AUSTIN, Alfred (1835—). An English poet, born May 30, 1835, at Headingley, near Leeds. He graduated at the University of London, in 1853, and was called to the bar in 1857, but abandoned law for literature. After writing much for other periodicals, he became editor of the National Review in 1883. He was made Poet Laureate of England in 1896. Among his many volumes of verse, are The Season: A Satire (1861); Savonarola, a tragedy (1881); English Lyrics (1890); The Conversion of Winckelmann and Other Poems (1897); Songs of England (new ed., 1900), and A Tale of True Love and Other Poems (1902), dedicated to President Roosevelt. Austin attracted much notice in 1870 by an essay entitled The Poetry of the Period, in which he severely criticised Tennyson, Browning, and other Victorians. As a critic he is original and interesting, and although he has not the imagination of the poets whom he attacked, he has written some graceful verse. He has also published The Garden that I Love (1894) and In Veronica's Garden (1895)—two pieces in prose interspersed with short poems.

AUSTIN, Jane Goodwin (1831-93). A novelist who dealt with colonial New England. The more noteworthy of her romances are Fairy Dreams (1860), Moonfolk (1874), Mrs. Beauchamp Brown (1880), A Nameless Nobleman (1881), The Desmond Hundred (1882), Nantucket Scraps (1882), Standish of Standish (1889), Betty Alden (1891), and David Alden's Daughter and Other Stories (1892).

AUSTIN, John (1790–1859). The most distinguished of English writers on jurisprudence. He was born at Creeting Mill, in Suffolk, England, on March 3, 1790. At the age of 16 he entered the army and served as a subaltern in Sicily and elsewhere for five years. Resigning his commission, he returned to London and took up the study of law, and in 1818 was called to the bar. In 1820 he married Miss Sarah Taylor, of Norwich, a gifted woman, to whose devotion, courage, and steadiness of purpose he was indebted for the few but remarkable achievements of his life. In the same year he went to live in Westminster and was a welcome member of the circle to which belonged Jeremy Bentham and James and John Stuart Mill, and many others of the foremost minds and characters in England. But his great social and conversational gifts did not bring him success at the bar, a natural infirmity of will and deficiency of courage being aggravated by weakness of constitution and frequent attacks of fever and debility. Accordingly, he retired from practice in 1825, and the following year, upon the establishment of the University of London, he received the appointment of professor of jurisprudence in that institution.
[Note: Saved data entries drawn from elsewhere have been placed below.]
PBEsol run on Hf2VC3 (space group P-3m1), substitutional boron impurity at the carbon site (next to 3 Hf and 3 V), substituted fraction x = 1/12 finished: energy of substitution = 0.48 eV
HSE06 run on BaLa2ZnO5 (space group I4/mcm), substitutional lead impurity at the barium site, substituted fraction x = 1/4 finished: energy of substitution = 4.14 eV
MACE-MPA-0 (machine-learned potential) run on Ta2Nb2RuCo7 (space group C2/m), substitutional gold impurity at the cobalt site (site 3 of 4), substituted fraction x = 1/21 finished: energy of substitution = 0.94 eV
HSE06 run on Ba6O5F (space group C2/m), substitutional arsenic impurity at the oxygen site (site 2 of 3), substituted fraction x = 1/15 finished: energy of substitution = 3.35 eV
HSE06 run on ZrAu (space group P4/nmm), substitutional indium impurity at the gold site, substituted fraction x = 1/16 (remark: doubtful: it includes the strain energy of another functional's geometry) finished: energy of substitution = 0.76 eV
r²SCAN+SOC run on Pt2Cu3 (space group P4_2/m), substitutional gold impurity at the platinum site, substituted fraction x = 1/12 finished: energy of substitution = 0.15 eV
PBEsol run on monoclinic Pt3Si, substitutional indium impurity at the silicon site, substituted fraction x = 1/8 finished: energy of substitution = 1.33 eV
PET-MAD-S 1.6 (machine-learned potential) run on Y2CuNi3Ge4 (space group P-4m2), substitutional lead impurity at the germanium site (site 2 of 3), substituted fraction x = 1/12 finished: energy of substitution = 1.69 eV
HSE06 run on MgAs2 (space group I4_122), substitutional calcium impurity at the magnesium site, substituted fraction x = 1/8 (remark: doubtful: it includes the strain energy of another functional's geometry) finished: energy of substitution = -0.67 eV
r²SCAN+D3(BJ)-ATM run on Mg2OS (space group Pmmn), substitutional phosphorus impurity at the sulfur site, substituted fraction x = 1/8 finished: energy of substitution = 3.48 eV
PET-OMAD-S (machine-learned potential) run on ordered Cd0.375Zn0.625Se0.5Te0.5 (space group R3m), substitutional sulfur impurity at the selenium site (site 4 of 4), substituted fraction x = 1/12 finished: energy of substitution = -0.14 eV
r²SCAN+rVV10 run on TiAg2Al9 (space group P4/mmm), Zn substituting for Ag, 1 in 8 (remark: doubtful: it includes the strain energy of another functional's geometry) finished: energy of substitution = -0.31 eV
HSE06 run on SrGe3 (space group I4/mmm), substitutional silicon impurity at the germanium site (site 2 of 2), substituted fraction x = 1/24 finished: energy of substitution = 0.28 eV
HSE06 run on tetragonal PdS, substitutional calcium impurity at the palladium site (site 3 of 3), substituted fraction x = 1/16 finished: energy of substitution = -2.22 eV
r²SCAN+rVV10 run on CdIn2Se4 (space group Fmm2), substitutional tin impurity at the indium site (site 2 of 2), substituted fraction x = 1/8 finished: energy of substitution = 1.41 eV
PBEsol run on rhombohedral InSe, substitutional lithium impurity at the selenium site (site 1 of 2), substituted fraction x = 1/14 (remark: doubtful: it includes the strain energy of another functional's geometry) finished: energy of substitution = 1.30 eV
r2SCAN run on Ruddlesden-Popper Ba2ZrO4 (space group I4/mmm), substitutional calcium impurity at the barium site, substituted fraction x = 1/10 finished: energy of substitution = 0.54 eV
rev-vdW-DF2 run on La2BiTe (space group R-3m), substitutional phosphorus impurity at the tellurium site, substituted fraction x = 1/7 (remark: doubtful: it includes the strain energy of another functional's geometry) finished: energy of substitution = 0.08 eV
PBEsol run on moissanite-6H (SiC), substitutional magnesium impurity at the silicon site (site 3 of 3), substituted fraction x = 1/24 (remark: doubtful) finished: energy of substitution = 4.32 eV
r²SCAN+rVV10 run on MnAl (space group Pm-3m), Zn substituting for Mn, 1 in 16 finished: energy of substitution = 0.63 eV
r2SCAN run on C38-type MnAlGe, substitutional mercury impurity at the aluminum site, substituted fraction x = 1/8 finished: energy of substitution = 1.45 eV
PBEsol run on Co21Ga2B6 (space group Fm-3m), P substituting for B, 1 in 6 finished: energy of substitution = -0.60 eV
rVV10 run on PtTe (space group R-3m), substitutional chlorine impurity at the tellurium site, substituted fraction x = 1/14 finished: energy of substitution = 0.05 eV
PBEsol+D3 run on Al7P4As3 (space group C2), Se substituting for P (site 2 of 2), 1 in 8 (remark: doubtful: it includes the strain energy of another functional's geometry) finished: energy of substitution = 0.43 eV
HSE06 run on Ba3Cr2S6 (space group R-3c), substitutional strontium impurity at the barium site, substituted fraction x = 1/12 (remark: not the ground state; doubtful: it includes the strain energy of another functional's geometry) finished: energy of substitution = 0.25 eV
PET-OMat-S (machine-learned potential) run on MgB7 (space group C2/m), substitutional nitrogen impurity at the boron site (site 2 of 5), substituted fraction x = 1/56 finished: energy of substitution = -0.46 eV
BEEF-vdW run on Nb4W2RuCu (space group R-3m), Ta substituting for W, 1 in 8 (remark: doubtful: it includes the strain energy of another functional's geometry) finished: energy of substitution = 0.08 eV
HSE06 run on La2Pt6PdB (space group R-3m), substitutional barium impurity at the lanthanum site, substituted fraction x = 1/8 (remark: doubtful: it includes the strain energy of another functional's geometry) finished: energy of substitution = 1.51 eV
TM run on C15 NbCr2 (space group Fd-3m), Sc substituting for Nb, 1 in 8 finished: energy of substitution = 0.26 eV
PET-OMat-S (machine-learned potential) run on LaCuZnGa2 (space group I-4m2), substitutional cobalt impurity at the copper site, substituted fraction x = 1/5 finished: energy of substitution = 0.46 eV
MACE-MPA-0 (machine-learned potential) run on Mn2CoGe (space group F-43m), substitutional palladium impurity at the cobalt site, substituted fraction x = 1/8 finished: energy of substitution = 0.41 eV
r2SCAN run on Pb2CdS2Se (space group I4/mmm), substitutional bismuth impurity at the lead site, substituted fraction x = 1/10 finished: energy of substitution = 1.18 eV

This was before the period of the scientific study of the law in England, and her lawyers had not yet become aware of the existence of the science of jurisprudence. Hence his unrivaled powers of analysis and classification received scant recognition, and his work resulted in disappointment and apparent failure. To prepare himself for his task, he went to Bonn, then the principal seat of juristic learning in Europe, and spent the winter reading and studying under Niebuhr, Brandis, Schlegel, Arndt, Welcker, and Mackeldey. Returning in the spring of 1828, he began his lectures at University College. His earnestness and enthusiasm were not adequate to render his precise and accurate definitions and his profound and refined reasoning attractive to the professional students of law, and it soon became evident that there was no demand for the scientific teaching of jurisprudence. The number of his students dwindled to a mere handful. Unfortunately, no provision was made for the chair of jurisprudence beyond class fees; and in the absence of students, Austin, in 1832, was reluctantly compelled to resign his appointment. In the same year, he published his Province of Jurisprudence Determined, a work at the time little appreciated by the general public, so that the slight success it met with did not encourage him to undertake other publications on the subject. In the estimation of competent judges, however, it placed its author in the highest rank among writers on jurisprudence. In 1833, he was appointed by Lord Brougham a member of the criminal law commission. The post was not much to his taste, as he did not believe that the public received any advantage from such bodies, in the efficacy of which for constructive purposes he put no faith.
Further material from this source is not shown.